With 3D Touch on Apple's iPhone 6s and 6s Plus, users can enter iOS 9's multitasking app selector view with a simple swipe, a much more intuitive process than double-clicking on the home button.
Multitasking in Apple's iOS 8 (left) and iOS 9.
The new pressure-sensitive multitasking function is enabled by default on Apple's iPhone 6s series, which lumps the feature in with other 3D Touch operations like home screen Quick Actions and "Peek and Pop" content previews.
Multitasking on iOS has slowly evolved with successive annual updates since its inception in iOS 4, but iOS 9 brings more than a generational change to the feature's user interface. Instead of an app icon carousel -- which later became app panes -- that scrolls from right to left, iOS 9 employs a stacked card interface and switches initial scroll direction to jibe with the mechanics of 3D Touch.
To invoke 3D Touch multitasking on iPhone 6s, start an off-screen swipe from the left screen edge as you would a "back" gesture commonly used in apps like Safari and Mail. Make sure to press firmly on the screen while performing the left-to-right swipe action; this is how iOS 9 differentiates multitasking commands from the aforementioned back action.

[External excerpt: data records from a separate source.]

Calculated properties

Calculations on monoclinic Ca$_{2}$NiAtO$_{6}$ in P2$_{1}$/c with r2SCAN+U yield a states at the Fermi level of 0.051 per eV per atom.
With r2SCAN, we obtain for tetragonal MnPd$_{3}$Pt$_{12}$ in P4/mmm a states at the Fermi level of 1.36 per eV per atom.
With r2SCAN, we obtain for tetragonal Sc$_{12}$PdIn$_{3}$ in P4/mmm a states at the Fermi level of 0.80 per eV per atom.
Calculations on Ta3AsS3 in P63/m with r2SCAN yield a states at the Fermi level of 0.37 per eV per atom.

Computed values

Q: What does PBEsol give for B2AlP2Sb (space group #156)?
A: The calculated band gap Eg is 0.22 eV.

Q: What does PBEsol give for B2PSb (space group #115) (at 8 GPa)?
A: The lowest optical phonon frequency at Γ (imaginary shown as negative) is 196.5 cm⁻¹, the orientation-averaged phonon thermal conductivity at 300 K is 247.6 W/m-K, the lattice contribution to the thermal conductivity normal to the c axis at 300 K is 285.0 W/m-K, the lattice contribution to the c-axis thermal conductivity at 300 K is 172.8 W/m-K and the mean phonon thermal conductivity κph at 300 K, excluding phonon-isotope scattering is 327.2 W/m-K.

Q: What does PBEsol give for zinc-blende Si0.5Ge0.5 (space group #216)?
A: The arithmetic mean of the Voigt and Reuss shear moduli is 57.67 GPa, the VRH-averaged elastic modulus E is 139.9 GPa, the c11 is 138.6 GPa, the c12 is 52.51 GPa, the c44 is 70.14 GPa and the maximum zone-centre vibrational frequency of the computational cell is 406.6 cm⁻¹.

Q: What does PBE give for rock-salt RbH (space group #225)?
A: The arithmetic mean of the Voigt and Reuss shear moduli is 8.55 GPa, the VRH-averaged elastic modulus E is 20.51 GPa, the c11 is 24.13 GPa, the c12 is 5.03 GPa and the c44 is 7.94 GPa.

Task: estimate the r2SCAN+U result for a random alloy of Ti₁.₅Al₀.₅O₃ (P-1, No. 2).
Answer: energy of formation -3.17 eV per atom

Q: What does r²SCAN give for Ca2FeAlPO3 (P4/nmm)?
A: The energy of formation is -2.52 eV per atom.

Q: What does r2SCAN+rVV10 give for a random alloy of Zn0.633Cr0.367Te (F-43m)?
A: The energy of formation is -0.36 eV per atom.

Task: estimate the r²SCAN result for a random alloy of Zn0.622Pb0.378S (F-43m) (remark: The cell didn't keep the structure that is given, since its atoms moved up to 1.4 Å from their sites and it was strained by 6%, so its values are those of a distorted form).
Answer: energy of formation -0.72 eV per atom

Task: estimate the DFT-PBEsol result for ordered Sc<sub>0.25</sub>In<sub>0.5</sub>Al<sub>0.25</sub>N in P2/m, No. 10.
Answer: S-wave velocity of the polycrystalline material 4.204 km s⁻¹ and Debye temperature from elastic constants 622.3 K

Q: What does DFT-PBEsol give for MgZn3Hg2O6 in Pm?
A: The S-wave velocity of the polycrystalline material is 1.708 km s⁻¹ and the Debye temperature from elastic constants is 252.7 K.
{"formula": "Hg2GeO4", "sg": "Fddd", "xc": "PBE+D3(BJ)", "crystallographic density D_x [g cm⁻³]": 8.488, "mean nearest-neighbor separation [angstrom]": 1.875, "average interlayer spacing [angstrom]": 2.701}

DFT results

With r2SCAN meta-GGA, we obtain for zinc-blende indium phosphide (+0.75% uniaxial strain along [110]) an orientationally averaged effective hole mass (harmonic average) of 0.164 mₑ, an E_strained − E_unstrained of 0.404 meV/atom and an axial stress under uniaxial loading (tensile positive) of 0.686 GPa. Measurements on unstrained InP (F-43m) find a hole mass of 0.56 m_e (300 K).

With DFT-LDA, we obtain for hexagonal MnNiGe (P63/mmc, #194) (-1% biaxial strain in the (0001) plane) an average DOS within approximately ±0.2 eV of the Fermi level of 0.682 states/eV per atom, a DOS spin polarization near E_F of -12.54 % and a maximum spin magnetic moment on a single atom of 2.484 Bohr magnetons.

With DFT (PBE), we obtain for ilmenite-type potassium metaantimonate a theoretical smallest direct gap of 3.127 eV.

If performed correctly, the UI will drop back to display a series of currently active apps, represented as a set of stacked cards.
From this point iOS 9 offers two different options: enter a full-blown multitasking view or quickly switch to the most recently backgrounded app. For example, if a user opened Apple Music to listen to some tunes, then put that app in background to browse the Web in Safari, invoking a 3D Touch app switch would take them back to Apple Music.
To enter iPhone's app selector, simply release your finger from the screen when you see the app card carousel appear. From here background apps can be browsed, selected or closed with the usual swipe and tap gestures.
To switch back to a recently used app, perform an off-screen swipe while firmly pressing down and continue to move your finger across the screen. The app switch action will be triggered after your finger passes a "hump" in the UI -- visually represented by a noticeable undulation in the app card carousel -- at about four fifths of the way across the screen. Passing the hump and releasing your finger will open the second app.
3D Touch multitasking can be invoked from almost anywhere in iOS 9, one exception being the lock screen.